After opening megastores in cities including New York, London and Paris, Uniqlo has now shifted its focus to rapidly growing Asia, operating in Shanghai, Taipei and Seoul.
Yanai said the Ginza shop will be the launch pad for a full-fledged expansion across the booming continent.
"(Ginza) is Japan's largest gateway to the global market," said Yanai, who is looking at 100 new stores in Asia in the year to August 2012.
"Unfortunately, Japan is in a state of deadlock due to the ageing population, the low birth rate and politics being in deadlock.
"But when I look at Japan as a part of Asia, a member of the world, I feel excited about the gigantic potential."
Japan's economy, while still large by any measure, is struggling.
Its greying population is less keen to spend, its export markets are suffering in the global downturn and a mood of austerity persists from last year's devastating earthquake and tsunami.
But it is this uncertainty and crimped spending power that is Yanai's secret weapon.

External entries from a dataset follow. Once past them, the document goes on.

DFT results

1. hexagonal Mo3TlTe3(0001) surface in #176, slab thickness = 6.9 Å: DFT-PBE mean nearest-neighbour (NN) spacing 2.799 angstrom, z_max − z_min of the slab's atomic positions 4.824 angstrom, minimum interatomic distance 2.458 angstrom
2. HfVTe4 in P2/m, sheet, 2 layers: DFT-PBE DOS near EF (about ±0.2 eV) 0.494 states/eV per atom, spin polarisation near the Fermi level 54.25 %, largest local magnetic moment (spin contribution) 1.449 μ_B
3. FeOF in Pmn21: DFT-PBEsol largest local magnetic moment (spin contribution) 3.283 μ_B [experiment: FeOF (tetragonal, P42/mnm): ordered moment 4.8 μB (for Fe, neutron diffraction)]
4. RuNbO4 in Cmmm, (010) surface, 9.9 Å film: DFT-PBE (remark: doubtful: it includes the strain energy of another functional's geometry) E_surf 0.6 J/m2
5. InAl5P6 in P3m1, neutral Al vacancy (site 1 of 5), 48-atom cell, from the pure elements: RPBE (remark: doubtful: it includes the strain energy of another functional's geometry) E_form 4.4 eV
6. WGeSi in I4mm, (110) surface, 9.2 Å film: DFT-PBEsol mean nearest-neighbour (NN) spacing 2.547 angstrom, z_max − z_min of the slab's atomic positions 7.270 angstrom, minimum interatomic distance 2.493 angstrom
7. monoclinic ordered CoSi0.25Ge0.75 in #8: SevenNet-l3i5 (machine-learned potential) (remark: without LO-TO splitting) maximum zone-center phonon frequency (no LO-TO splitting) 369 cm-1
8. monoclinic ordered Sn0.25Ge0.75Se0.5Te0.5(010) surface in #8, slab thickness = 10.3 Å: DFT (LDA) (remark: doubtful: it includes the strain energy of another functional's geometry) E_surf 0.4 J/m2
9. orthorhombic TiO2(010) surface in #62, slab thickness = 5.7 Å: SevenNet-l3i5 (machine-learned potential) E_surf 0.2 J/m2 [experiment: TiO2 (rutile, P42/mnm): mean surface energy 2.2 J/m² (surface enthalpy)]
10. rhombohedral ordered Hg0.5Zn0.5Te in #160, In on the Zn site (InZn), substituted fraction x = 1/7: DFT-r2SCAN calculated gap between the highest occupied and lowest unoccupied levels 0.000 eV, calculated maximum gap around the Fermi energy 0.236 eV
11. In2PBr in Pmn21, sheet, 2 layers: PET-OMat-S+D3(BJ) (machine-learned potential) cleavage energy Ecl 0.2 J/m2
12. orthorhombic-I HfO2(001) surface in #61, slab thickness = 10.1 Å: vdW-DF-C09 IP 7.2 eV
With PET-OMat-S (machine-learned potential), we obtain for AgBaP (space group I4_1md, tetragonal) an energy of formation of -0.71 eV per atom.

Calculations on MgSc2Zr (space group P4/mmm) with DFT-r2SCAN yield a lattice constant a of 3.279 Å, a lattice constant c of 8.853 Å, a density of 3.585 g/cm³ and a mean distance to the nearest neighbour of 3.195 Å.

With DFT-r2SCAN, we obtain for NiNb2Si2 (space group Immm, orthorhombic) (remark: without LO-TO splitting) a top optical phonon of 485 cm⁻¹.

Calculations on Zn2HgMgTe4 (space group I-42m, tetragonal) with DFT-r2SCAN yield a static permittivity of 11.8.

With HISS, we obtain for Ti2WHfSi4 (space group Pmm2, orthorhombic) a calculated band gap of 0.00 eV.

With DFT-PBEsol, we obtain for RuAl2 (space group Fddd) (at 8 GPa) (remark: without LO-TO splitting) a top optical phonon of 497 cm⁻¹.

Calculations on In3P2Sb (space group P3m1, trigonal) (using the In3P2As cell parameters) with DFT-HSE06 yield a calculated smallest direct gap of 0.268 eV.

Calculations on Pd2Pt (space group Cmcm, orthorhombic) with DFT-r2SCAN yield a longest distance from Pt to its first shell of neighbours of 2.801 Å.

With DFT-HSE06, we obtain for HgIn2SeTe3 (space group P1) a calculated band gap of 1.29 eV.

Calculations on MoNb3Ti4N4 (space group I4mm, tetragonal) with BEEF-vdW yield an energy of formation of -0.98 eV per atom.

With PBE0, we obtain for BiSAt (space group P2_1/m, monoclinic) a calculated smallest direct gap of 2.688 eV.

With DFT (LDA), we obtain for Sn2GeSi (space group P-6m2, hexagonal) a bulk modulus of 61 GPa.

Calculations on Ti2CSb (space group R-3m) with DFT-PBEsol yield a resistivity times mean free path, ρλ (mean over directions) of 8.254 10⁻¹⁶ Ω m², a resistivity times mean free path, ρλ (in the basal plane) of 6.654 10⁻¹⁶ Ω m², a resistivity times mean free path, ρλ (along c) of 15.90 10⁻¹⁶ Ω m², a Poisson's ratio (Hill average) of 0.363, a longitudinal speed of sound in a polycrystal of 5.536 km/s and a transverse speed of sound in a polycrystal of 2.569 km/s.

Calculations on Au2ZrSr (space group P4/mmm, tetragonal) with r2SCAN+SOC yield a volume of 23.4 Å³ per atom.

Calculations on Mg3Zn2O5 (space group I4/mmm) (+5.4% shear strain between [001] and [100]) with DFT-HSE06 yield a calculated band gap of 3.97 eV.

With DFT-HSE06, we obtain for Ni2SrSi2N (space group I4/mmm, tetragonal) (+1% uniaxial deformation along [100]) a lowest optical phonon at the zone centre (negative if imaginary) of 137.9 cm⁻¹.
| Crystal | Space group | System | Method | Remark | Surface energy per unit area [J m-2] |
|---|---|---|---|---|---|
| Mn$_2$CoSn$_3$(010) | Cmmm | terminated by half a plane of CoSn over Sn | r²SCAN | - | 0.99 |
| Ba$_2$Cu$_3$O$_4$Cl$_2$(103) | I4/mmm | terminated by half a plane of Cu over O$_2$Cl | r²SCAN | - | 0.59 |
| ScPtP | Pnma | (210) surface, ending in P over Sc | r²SCAN | - | 0.98 |
| CrF4 | C2/c | (310) surface, ending in F over F and 2 F | r2SCAN+U+rVV10 | - | 0.27 |
| CaCoN$_3$(010) | C2/m | terminated by CaCoN$_3$ over CaCoN$_3$ | r²SCAN | - | 0.63 |
| SrCdGe(001) | Pnma | terminated by Sr over Ge | r²SCAN | - | 0.79 |
| Y$_3$Rh$_3$Ga$_8$(100) | Immm | terminated by Y$_3$Rh$_3$Ga$_8$ over Y$_3$Rh$_3$Ga$_8$ | r²SCAN | - | 1.45 |
| Bi4O7 | P-1 | (110) surface, ending in Bi over O | r²SCAN | - | 0.42 |
| Ba3Cr2MoO9 | P63/mmc | (10-12) surface, ending in half a plane of Ba over BaO2 | r2SCAN+U | - | 1.28 |
| Sr$_2$ScCrAsO$_3$(001) | P4/nmm | terminated by O over Sr | r²SCAN | - | 0.92 |
| chromium monophosphide(100) | Pnma | terminated by P over Cr | r²SCAN | - | 2.13 |
| Cr$_5$B$_3$(001) | I4/mcm | terminated by half a plane of B over 2 Cr | r²SCAN | - | 3.61 |
| HfSi$_2$O$_6$(100) | C2/c | terminated by 2 O over Si and O | r²SCAN | - | 1.12 |
| corundum-type Mg$_4$Nb$_2$O$_9$(10$\bar{1}$1) | - | terminated by O (out of 3 O) over Mg (out of Mg$_2$Nb), O (out of 3 O), 2 O (out of 3 O), MgNb (out of Mg$_2$Nb), 2 O (out of 3 O) and Mg$_2$Nb | r²SCAN | - | 1.36 |
| Bi$_3$S$_4$(40$\bar{1}$) | C2/m | terminated by half a plane of Bi over S | r2SCAN+rVV10 | - | 0.16 |
| LaGaOS$_2$(010) | Pbcm | terminated by S over La | r²SCAN | - | 0.75 |
| o-zirconium(IV) nitride(100) | - | terminated by ZrN over N | r²SCAN | - | 1.77 |
| YMnAlO$_5$(010) | Pbam | terminated by half a plane of Y over half a plane of O, half a plane of O, half a plane of Y and Al | r2SCAN+U | - | 1.60 |
| Fe$_3$F$_8$·2H$_2$O(111) | P$\bar{1}$ | terminated by 2 H over O, half a plane of F and F | r2SCAN+U | - | 0.43 |
| ZnFe2(AsO4)2(OH)2 | P21/c | (010) surface, ending in O over FeAsO3H | r2SCAN+U | - | 0.92 |
| EuPdCd(210) | Pnma | terminated by Pd over Eu | r²SCAN | - | 0.78 |
| BaZnPF(101) | P4/nmm | terminated by Ba over ZnF | r²SCAN | - | 0.67 |
| BaZn2P2 | I4/mmm | (001) surface, ending in half a plane of Ba over P | r²SCAN | The ionisation energy lies outside the usual range, so it may be wrong | 0.59 |
| BaRh2(P2O7)2 | P-1 | (010) surface, ending in half a plane of Ba over O | r²SCAN | - | 0.83 |
| RhSb2 | P21/c | (100) surface, ending in Sb over Rh | r²SCAN | - | 0.92 |
| LaY$_4$In$_5$(110) | P4/mmm | terminated by LaY$_4$In$_5$ over LaY$_4$In$_5$ | r²SCAN | - | 0.92 |
| gadolinium trihydride(0001) | P$\bar{3}$c1 | terminated by 3 H over H | r²SCAN | - | 0.60 |
| HoMgSn(110) | I4/mmm | terminated by half a plane of Mg over HoSn | r²SCAN | - | 1.01 |
| 10H-zinc(II) sulfide(10$\bar{1}$0) | P6$_3$mc | terminated by Zn$_3$S$_3$ over Zn$_4$S$_4$ | r²SCAN | - | 0.82 |
| epsilon-Cu$_3$Sn(100) | Pmmn | terminated by Cu$_3$Sn over Cu$_3$Sn | r²SCAN | - | 1.00 |
| Tb$_2$Cu$_2$In(201) | P4/mbm | terminated by Cu over Tb | r²SCAN | - | 1.13 |
| V$_5$Mo$_2$(001) | C2/m | terminated by half a plane of V over V, Mo, V, V and Mo | r²SCAN | - | 3.20 |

"This trend of price cutting is happening throughout the world, not just in Japan," he said. "I think it will become an even stronger trend in Japan. It will allow more and more people to enjoy shopping."
Keiji Kanda, an economist at Daiwa Institute of Research, said Yanai was definitely on to something with his assessment.
"About one-third of workers in Japan are part-timers, and many of them are the main breadwinner for the household," Kanda said.
"Once companies lay off full-time workers and get away with part-timers, they do not go back.
"Under these circumstance, it is true that consumers are becoming more sensitive about prices."